Financial data as of April 1, 2006, December 31, 2005 and April 2, 2005, and for the three month periods ended April 1, 2006 and April 2, 2005, can be found on Schedules 1, 2, 3 and 4 to this release.

First Quarter Operating Highlights

First quarter net revenues increased 6.1% to $466.3 million, including $60.4 million in revenues from the newly acquired CKJEA Business. Intimate Apparel Group revenues increased, reflecting the continued momentum of Warner's and the ongoing expansion of the Calvin Klein underwear retail business, while revenues in both the Swimwear Group and Sportswear Group (excluding the CKJEA Business) declined compared to the prior year period. Net revenues for the first quarter of fiscal 2006 were negatively affected by approximately $4.4 million related to the translation of foreign currencies, primarily as a result of a stronger dollar relative to the first quarter of fiscal 2005.

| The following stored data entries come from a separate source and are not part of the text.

[r²SCAN] ordered Hf0.25Ti0.75N [R-3m, no. 166], uniaxial strain ε = +1% along [0001]: unit-cell parameter a = 3.050 Å, cell length c = 30.11 Å, density ρ = 7.766 g cm⁻³, mean NN distance = 2.153 Å, minimum distance from Ti to its nearest neighbors = 2.138 Å, largest Ti–ligand distance in the first coordination shell = 2.163 Å
[GGA-PBE] scheelite-type NaO4I [I41/a], -1.5% biaxial strain in the (001) plane: unit-cell parameter a = 5.351 Å, cell length c = 12.39 Å, density ρ = 4.005 g cm⁻³, mean NN distance = 1.921 Å, minimum distance from Na to its nearest neighbors = 2.524 Å, largest Na–ligand distance in the first coordination shell = 2.671 Å; vs lab value: unstrained NaO4I (scheelite type, I41/a): a = 5.32, c = 11.93 Å; unstrained NaO4I (tetragonal, I41/a): density 4174 kg/m³ (298 K)
[GGA-PBEsol] Bi2RuAlO6 [Fm-3m, no. 225], under 2 GPa: unit-cell parameter a = 7.666 Å, density ρ = 9.467 g cm⁻³, mean NN distance = 2.049 Å, minimum distance from O to its nearest neighbors = 1.873 Å, largest O–ligand distance in the first coordination shell = 1.959 Å, volumetric strain = -0.954 %
[GGA-PBE] Mn2NiZnAl4 [Pmmm], -3% biaxial strain in the (001) plane: unit-cell parameter a = 2.724 Å, b lattice parameter = 5.444 Å, cell length c = 7.124 Å, density ρ = 5.374 g cm⁻³, mean NN distance = 2.599 Å, minimum distance from Mn to its nearest neighbors = 2.575 Å
[GGA-PBE] ordered As2Se1.5S1.5, two-dimensional crystal (remark: doubtful): unit-cell parameter a = 4.534 Å
[PBE+D3(BJ)] WNbO4 [P-6m2, no. 187], (0001) plane strained biaxially by -2%: unit-cell parameter a = 2.834 Å, cell length c = 9.940 Å, density ρ = 8.182 g cm⁻³, mean NN distance = 2.041 Å, minimum distance from W to its nearest neighbors = 2.044 Å, largest W–ligand distance in the first coordination shell = 2.044 Å
[GGA-PBE] Ba2Si3C [R32]: unit-cell parameter a = 8.859 Å, cell length c = 13.82 Å, density ρ = 3.934 g cm⁻³, mean NN distance = 2.377 Å
[GGA-PBEsol] Li2CuBi [Fm-3m], at 8 GPa: unit-cell parameter a = 6.156 Å, density ρ = 8.155 g cm⁻³, mean NN distance = 2.666 Å
[r²SCAN] TaVWN3 [Amm2, no. 38], under 6 GPa: unit-cell parameter a = 2.795 Å, b lattice parameter = 2.846 Å, cell length c = 14.72 Å, density ρ = 12.98 g cm⁻³, mean NN distance = 2.140 Å, minimum distance from Ta to its nearest neighbors = 2.149 Å
[GGA-PBEsol] Li2TaNbO6 [I4mm], -0.75% biaxial strain in the (001) plane: unit-cell parameter a = 5.479 Å, cell length c = 8.134 Å, density ρ = 5.219 g cm⁻³, mean NN distance = 1.924 Å, minimum distance from Li to its nearest neighbors = 2.090 Å, largest Li–ligand distance in the first coordination shell = 2.090 Å
[PBE+D3(BJ)] ordered Hf0.5Ti0.5Te2 [P-3m1, no. 164]: unit-cell parameter a = 3.792 Å, cell length c = 12.93 Å, density ρ = 7.598 g cm⁻³, mean NN distance = 2.811 Å, minimum distance from Ti to its nearest neighbors = 2.765 Å, largest Ti–ligand distance in the first coordination shell = 2.765 Å
[GGA-PBEsol] ordered Ge0.25Si0.75O2 [Immm, no. 71]: unit-cell parameter a = 5.463 Å, b lattice parameter = 5.991 Å, cell length c = 6.040 Å, density ρ = 4.786 g cm⁻³, mean NN distance = 1.778 Å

Gross profit was $174.3 million, or 37.4% of net revenues, including $33.9 million in gross profit from the CKJEA Business, compared to $157.0 million, or 35.7% of net revenues, for the first quarter of fiscal 2005. The 170 basis point improvement in gross profit margin reflects improvement in the Intimate Apparel Group's Core Brands gross profit margin, coupled with the strong gross profit margins of the acquired CKJEA Business, offset by declines in the gross profit margins of the Sportswear Group (excluding the CKJEA Business) and Swimwear Group. The decline in the Sportswear Group's gross profit margin was primarily due to a change in the distribution mix in Calvin Klein jeans (excluding the CKJEA Business) and an increase in dilution as well as the timing of certain other costs in Chaps. The Swimwear Group's gross profit margin was negatively affected by costs associated with the implementation of a new systems infrastructure, continued investments in Ocean Pacific and increased provisions for excess inventories. Gross profit for the first quarter of fiscal 2006 was also negatively affected by approximately $2.5 million related to the translation of foreign currencies, primarily as a result of a stronger dollar relative to the first quarter of fiscal 2005.

Selling, general and administrative ("SG&A") expenses were $136.3 million, or 29.3% of net revenues, compared to $102.8 million, or 23.4% of net revenues, for the prior year quarter. Contributing to the increase in SG&A was $25.8 million of SG&A from the CKJEA Business along with (i) the addition of approximately $2.0 million due to an increased percentage of revenues generated from higher SG&A businesses (including international and retail); (ii) over $2.0 million related to investments in the Company's brands, including the vertical integration of core apparel categories at OP; (iii) approximately $1.6 million of incremental information technology expense and other costs primarily associated with the implementation of the new systems infrastructure at the Swimwear Group; and (iv) approximately $1.2 million in marketing expense related to the recently introduced nationwide Speedo advertising campaign. SG&A expenses for the first quarter of fiscal 2006 benefited from approximately $1.9 million related to the translation of foreign currencies, primarily as a result of a stronger dollar relative to the first quarter of fiscal 2005.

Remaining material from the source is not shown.